"A Lover of Lucca, a small jem in Italy" lota82's Profile
Hi, I'm young man fallen in love with Lucca and I personally suggest Lucca to all people who desire to visit Tuscany.
Lucca is one of Tuscany's best-kept secrets. Sheltered by Medieval city walls, Lucca offers an ideal location to visit Tuscany. Its 99 churches within the walls and the Roman Amphitheatre are only a part of the aristic heritage of the town.
Lucca has one particularly stunning feature - ancient ramparts that ring the old city. The inhabitants built these brick walls in the 16th century for defense. Today, walk (or bike) around the city on the wide shaded walkways atop the walls. If that doesn't tire you out, climb up the Torre Guinigi - the 130 ft. tower has an ancient oak tree on top!

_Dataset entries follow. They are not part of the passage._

Se 14.878 0.477 -5.26
Se 9.992 -5.48 -4.038
Cs 12.176 -1.938 -4.036
Cs 5.734 -1.797 -3.923
Se 12.519 1.867 -3.255
Se 14.513 -3.775 -1.857
Se 14.354 -0.095 -1.772
Se 8.134 3.676 -1.758
Se 7.994 -3.674 -1.746
Se 8.122 -0.125 -1.735
Se 12.022 -5.593 -1.533
Cu 9.585 -5.515 -1.535
Se 15.977 -1.876 -1.442
Se 9.687 -1.923 -1.282
Se 3.407 -1.973 -1.194
Se 5.357 1.786 -1.131
Se 11.64 1.793 -1.035
Cu 2.926 1.781 -0.83
Cu 9.17 1.779 -0.835
Pt 12.837 -3.784 -0.083
Pt 6.481 3.612 0.041
Pt 6.447 -0.068 0.07
Pt 12.778 -0.068 0.099
Pt 12.773 3.625 0.134
Se 15.882 1.679 0.921
Cu 10.014 -1.835 1.066
Se 13.912 -1.96 1.151
Cu 9.794 5.441 1.186
Se 7.566 -1.899 1.298
Se 7.386 5.497 1.367
Se 3.216 1.761 1.514
Se 9.559 1.778 1.498
Se 11.134 -3.888 1.623
Se 4.814 3.577 1.841
Se 4.76 -0.051 1.866
Se 11.16 -0.012 1.965
Se 11.101 3.599 1.966
Se 6.916 -1.936 3.567
Cs 13.61 1.776 4.041
Cs 7.006 1.692 4.073
Cs 10.072 5.577 5.019
Se 10.286 1.844 5.571
Se 6.314 -0.147 7.231
Pt 4.506 -0.1 8.841

Pt in place of one Cs atom (Cs5Cu6Pt7Se30, charge +3), loosely relaxed in r2SCAN+rVV10:
48
Lattice="6.3679 7.3483 0.0003 4.3664 0 8.9986 8.3694 -7.3483 -8.998" pbc="T T T"
Cu 11.895 -2.131 -8.184
Se 13.008 -0.11 -7.736
Pt 8.474 -4.799 -5.886
Se 14.224 0.267 -5.675
Se 8.967 -2.411 -5.643
Se 10.659 -5.471 -5.014
Cs 5.752 -1.844 -3.95
Cs 12.04 -2.024 -3.822
Se 12.481 1.798 -3.399
Se 14.485 -3.803 -1.87
Se 14.376 -0.071 -1.908
Se 8.073 -3.683 -1.812
Se 8.02 -0.083 -1.666
Se 11.833 -5.596 -1.63
Se 15.946 -1.916 -1.496
Se 8.061 3.725 -1.522
Cu 9.437 -5.58 -1.306
Se 9.608 -1.874 -1.284
Se 11.668 1.789 -1.158
Se 3.386 -1.933 -1.105
Cu 9.223 1.774 -0.853
Se 5.357 1.854 -0.75
Cu 2.914 1.837 -0.716
Pt 12.754 -3.836 -0.162
Pt 12.808 -0.05 0.015
Pt 12.822 3.581 0.065
Pt 6.483 -0.072 0.246
Pt 6.432 3.777 0.319
Se 13.851 -2.004 1.034
Cu 10.05 -1.832 1.044
Se 15.785 1.717 1.118
Cu 9.963 5.543 1.216
Se 7.62 -1.978 1.272
Se 7.51 5.767 1.353
Se 9.637 1.737 1.465
Se 11.1 -3.92 1.614
Se 3.241 1.755 1.735
Se 11.238 -0.026 1.905
Se 11.156 3.552 1.907
Se 4.736 3.698 2.072
Se 4.973 -0.111 2.21
Se 6.838 -1.823 3.502
Cs 7.168 1.883 4.074
Cs 13.455 1.808 4.225
Cs 10.097 5.593 5.138
Se 10.163 1.903 5.949
Se 6.384 -0.059 7.221
Pt 4.509 0.02 8.752

Pt in place of one Cs atom (Cs5Cu6Pt7Se30, charge -1), loosely relaxed in r2SCAN+rVV10:
48
Lattice="6.3679 7.3483 0.0003 4.3664 0 8.9986 8.3694 -7.3483 -8.998" pbc="T T T"
Pt 8.373 -7.295 -8.861
Cu 12.063 -1.842 -7.966
Se 13.01 0.155 -7.067
Se 8.805 -1.781 -5.799
Se 15.126 -1.617 -5.251
Pt 13.719 0.336 -4.583
Cs 5.752 -1.667 -4.046
Cs 11.768 -2.35 -3.94
Se 12.328 2.106 -3.813
Se 12.297 -5.716 -3.418
Se 14.447 -0.088 -2.2
Se 8.072 -3.562 -1.916
Se 14.522 -3.649 -1.833
Se 7.983 0.019 -1.789
Se 7.984 3.814 -1.682
Se 11.66 1.919 -1.437
Se 16.312 -2.124 -1.297
Se 9.591 -1.739 -1.345
Se 11.61 -5.536 -1.176
Se 3.244 -1.797 -1.202
Cu 15.392 1.782 -1.088
Cu 9.229 1.903 -1.108
Se 5.231 1.908 -0.997
Pt 12.77 0.083 -0.317
Pt 6.401 -3.646 -0.102
Pt 12.771 -3.638 -0.098
Pt 6.37 0.031 0.084
Pt 6.398 3.73 0.217
Cu 10.006 -1.805 0.958
Se 13.929 -1.741 0.951
Cu 9.942 5.558 1.136
Se 7.538 -1.85 1.182
Se 9.573 1.854 1.223
Se 15.816 1.944 1.27
Se 7.488 5.614 1.417
Se 3.135 1.852 1.576
Se 11.206 0.101 1.658
Se 11.148 -3.683 1.775
Se 11.139 3.623 1.76
Se 4.757 0.071 1.955
Se 4.744 3.648 2.039
Se 6.922 -1.899 3.467
Cs 13.358 1.802 4.013
Cs 7.107 1.847 4.054
Cs 10.093 5.533 4.965
Se 10.222 1.947 5.718
Se 6.018 -0.03 7.272
Cu 7.068 1.826 8.277

Pt in place of one Cs atom (Cs5Cu6Pt7Se30, charge -3), loosely relaxed in r2SCAN+rVV10:
48
Lattice="6.3679 7.3483 0.0003 4.3664 0 8.9986 8.3694 -7.3483 -8.998" pbc="T T T"
Cu 12.168 -1.782 -7.972
Se 13.38 -0.059 -6.792
Se 8.843 -1.639 -5.643
Se 14.951 -1.259 -5.094
Cs 11.819 -2.425 -4.104
Cs 5.782 -1.634 -4.058
Pt 13.623 0.529 -4.116
Se 12.199 2.305 -3.524
Se 12.18 -5.739 -3.276
Se 8.094 3.73 -2.081
Se 14.363 -0.013 -1.883
Se 14.476 -3.6 -1.763
Se 8.047 -3.527 -1.84
Se 8.127 -0.014 -1.84
Se 3.294 -1.829 -1.525
Se 5.213 1.741 -1.373
Se 16.346 -2.123 -1.305
Se 9.704 -1.776 -1.291
Se 11.577 1.965 -1.176
Se 11.626 -5.57 -0.97
Cu 9.095 1.924 -0.939
Cu 15.342 1.873 -0.873
Pt 6.485 3.527 -0.258
Pt 6.387 -0.016 -0.092
Pt 12.7 0.128 -0.062
Pt 6.38 -3.581 0.006
Pt 12.794 -3.637 0.045
Pt 6.463 7.248 0.147
Cu 9.898 5.493 0.856
Cu 10.05 -1.797 1.027
Se 13.952 -1.718 1.105
Se 7.522 5.254 1.126
Se 7.561 -1.773 1.21
Se 3.2 1.872 1.345
Se 9.47 1.927 1.387
Se 15.866 1.901 1.418
Se 4.704 0.009 1.711
Se 4.96 3.565 1.689
Se 11.091 3.695 1.822
Se 11.126 -3.707 1.879
Se 11.102 0.136 1.876
Se 6.918 -1.785 3.497
Cs 13.446 1.887 3.925
Cs 6.93 1.905 4.08
Cs 9.926 5.538 4.809
Se 10.215 1.843 5.333
Se 5.949 -0.107 7.152
Cu 7.089 1.763 8.041

Pt in place of one Cs atom (Cs5Cu6Pt7Se30, charge +2, atomic moments summing to 0.7 μB), relaxed in r2SCAN+rVV10:
48
Lattice="6.3679 7.3483 0.0003 4.3664 0 8.9986 8.3694 -7.3483 -8.998" pbc="T T T"
Cu 11.932 -2.069 -8.122
Se 13.082 -0.072 -7.589
Pt 8.516 -4.676 -5.807
Se 8.993 -2.271 -5.591
Se 14.16 0.432 -5.498
Se 10.716 -5.382 -5.055
Cs 5.787 -1.917 -3.956
Cs 12.117 -2.049 -3.852
Se 12.445 1.712 -3.349
Se 14.375 -0.034 -1.861
Se 14.518 -3.761 -1.806
Se 8.09 -3.707 -1.751
Se 8.05 -0.111 -1.676
Se 8.099 3.685 -1.683
Se 11.887 -5.581 -1.543
Se 15.99 -1.86 -1.443
Se 9.632 -1.9 -1.27
Cu 9.478 -5.585 -1.226
Se 3.377 -1.945 -1.206
Se 11.648 1.82 -1.098
Se 5.343 1.796 -0.925
Cu 9.208 1.772 -0.852
Cu 2.941 1.785 -0.829
Pt 12.789 -3.788 -0.091
Pt 12.792 -0.018 0.054
Pt 12.812 3.606 0.107
Pt 6.479 3.668 0.144
Pt 6.443 -0.091 0.179
Se 13.89 -1.935 1.083
Cu 10.015 -1.82 1.07
Se 15.831 1.748 1.185
Cu 9.892 5.476 1.153
Se 7.589 -1.938 1.313
Se 7.471 5.582 1.343
Se 9.593 1.763 1.485
Se 11.118 -3.861 1.667
Se 3.225 1.793 1.65
Se 11.193 -0.007 1.928
Se 11.13 3.578 1.932
Se 4.837 3.668 1.936
Se 4.834 -0.093 2.05
Se 6.863 -1.881 3.561
Cs 7.034 1.767 4.094
Cs 13.471 1.771 4.185
Cs 10.029 5.571 5.044
Se 10.137 1.816 5.763
Se 6.295 -0.1 7.212
Pt 4.514 -0.018 8.844

Pt in place of one Cs atom (Cs5Cu6Pt7Se30, charge -2, atomic moments summing to 0.7 μB), loosely relaxed in r2SCAN+rVV10:
48
Lattice="6.3679 7.3483 0.0003 4.3664 0 8.9986 8.3694 -7.3483 -8.998" pbc="T T T"
Pt 8.375 -7.294 -8.89
Cu 12.049 -1.86 -8.009
Se 13.011 0.132 -7.124
Se 8.856 -1.797 -5.824
Pt 13.786 0.311 -4.695
Se 12.589 2.268 -4.116
Cs 5.788 -1.655 -4.039
Cs 11.789 -2.317 -3.892
Se 12.232 -5.733 -3.481
Se 14.381 -0.059 -2.232
Se 14.557 -3.655 -1.883
Se 7.979 -3.555 -1.892
Se 8.016 0.033 -1.724
Se 7.97 3.783 -1.664
Se 16.376 -2.178 -1.337
Se 9.596 -1.738 -1.29
Se 11.6 1.977 -1.337
Se 11.595 -5.542 -1.221
Se 3.241 -1.827 -1.225
Cu 15.306 1.806 -1.081
Se 5.229 1.88 -1.013
Cu 9.227 1.922 -0.97
Pt 12.736 0.116 -0.293
Pt 12.78 -3.645 -0.164
Pt 6.366 -3.628 -0.006
Pt 6.37 0.025 0.11
Pt 6.371 3.716 0.216
Se 13.92 -1.744 0.899
Cu 10.02 -1.784 1.009
Cu 9.927 5.536 1.109
Se 7.547 -1.836 1.246
Se 15.813 1.963 1.234
Se 9.537 1.854 1.385
Se 7.473 5.598 1.397
Se 3.105 1.834 1.544
Se 11.181 -3.693 1.718
Se 11.21 0.121 1.735
Se 11.119 3.635 1.862
Se 4.724 0.056 1.951
Se 4.705 3.638 2.038
Se 6.924 -1.856 3.541
Se 6.765 5.637 3.731
Cs 7.058 1.826 4.089
Cs 13.497 1.813 4.094
Cs 10.082 5.517 4.947
Se 10.212 1.945 5.691
Se 6.016 -0.056 7.248
Cu 7.064 1.807 8.241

Worth seeing are the churches San Michele in Foro and San Frediano, the cathedral San Martino, the shopping street via Fillungo, Palazzo and Torre Guinigi (14th c.), the latter is one of the few still existing, plant with stone oaks, clan towers (at the heyday of Lucca in the city there were, inclusive church towers, about 170 towers) and the Piazza Anfiteatro. On the ruins of the Roman amphitheater, churches and houses were built, which now form a beautiful oval square. The best ice, by the way, you can buy at the Gelateria Pinguino in Piazza Napoleone.
What to see in Lucca
The Renaissance Walls, the most significant monument of the city, is an intact circle of about 4 km in length, with a series of ramparts. These walls have allowed the historic center to maintain its homogeneous and balanced appearance. The impressive complex was begun in 1544 to take the place of the medieval walls, which were already insufficient for defending the city in light of the expansionist intentions of Florence. The undertaking required so many resources that it was completed only in 1650. An imposing complex of defensive works, ditches, gun outposts, barriers, large underground chambers, and ten spurred ramparts, which formerly held guard-posts, characterizes the twelve-meter high walls. Under the Bourbons the walls had lost their military value and were transformed into a beautiful public walkway. Even today, being forbidden to cars, the walls constitute a daily destination for the Lucchese, offering visitors numerous scenic paths.